Repeat each entry below without omitting a single word.
+===+
{"formula": "MgTiZn", "sg": "P4/nmm", "xc": "r2SCAN", "density of states within about 0.2 eV of the Fermi level [states/eV per atom]": 0.595, "Drude plasma energy (mean over directions) [eV]": 3.894, "Drude plasma energy (in the basal plane) [eV]": 4.335, "Drude plasma energy (along c) [eV]": 2.811, "resistivity times mean free path, ρλ (mean over directions) [10⁻¹⁶ Ω m²]": 14.40, "resistivity times mean free path, ρλ (in the basal plane) [10⁻¹⁶ Ω m²]": 12.09}
{"formula": "Cu₂P₂Zr", "sg": "No. 164", "case": "[0001] axis strained uniaxially by +4.5%", "xc": "r2SCAN", "density of states within about 0.2 eV of the Fermi level [states/eV per atom]": 0.156, "energy relative to the unstrained cell [meV/atom]": 18.21, "uniaxial stress, positive in tension [GPa]": 8.255}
When USi₂ (I4₁/amd, tetragonal) is calculated with vdW-DF2, the spin moment of U is 2.17 μB.
We ran HSEsol on UO2 (Fm-3m) and found that its spin moment of U is 1.69 μB. In experiments on it, the ordered moment is 1.74 μB (for U).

LDA gives monoclinic TiRuPt2Si8 [P2/m] (at 4 GPa) a mean density of states in a window of roughly ±0.4 eV centred on EF of 0.393 states/eV per atom.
+===+
▶ **PROBLEM SOLUTION**
{"formula": "MgTiZn", "sg": "P4/nmm", "xc": "r2SCAN", "density of states within about 0.2 eV of the Fermi level [states/eV per atom]": 0.595, "Drude plasma energy (mean over directions) [eV]": 3.894, "Drude plasma energy (in the basal plane) [eV]": 4.335, "Drude plasma energy (along c) [eV]": 2.811, "resistivity times mean free path, ρλ (mean over directions) [10⁻¹⁶ Ω m²]": 14.40, "resistivity times mean free path, ρλ (in the basal plane) [10⁻¹⁶ Ω m²]": 12.09}
{"formula": "Cu₂P₂Zr", "sg": "No. 164", "case": "[0001] axis strained uniaxially by +4.5%", "xc": "r2SCAN", "density of states within about 0.2 eV of the Fermi level [states/eV per atom]": 0.156, "energy relative to the unstrained cell [meV/atom]": 18.21, "uniaxial stress, positive in tension [GPa]": 8.255}
When USi₂ (I4₁/amd, tetragonal) is calculated with vdW-DF2, the spin moment of U is 2.17 μB.
We ran HSEsol on UO2 (Fm-3m) and found that its spin moment of U is 1.69 μB. In experiments on it, the ordered moment is 1.74 μB (for U).

LDA gives monoclinic TiRuPt2Si8 [P2/m] (at 4 GPa) a mean density of states in a window of roughly ±0.4 eV centred on EF of 0.393 states/eV per atom.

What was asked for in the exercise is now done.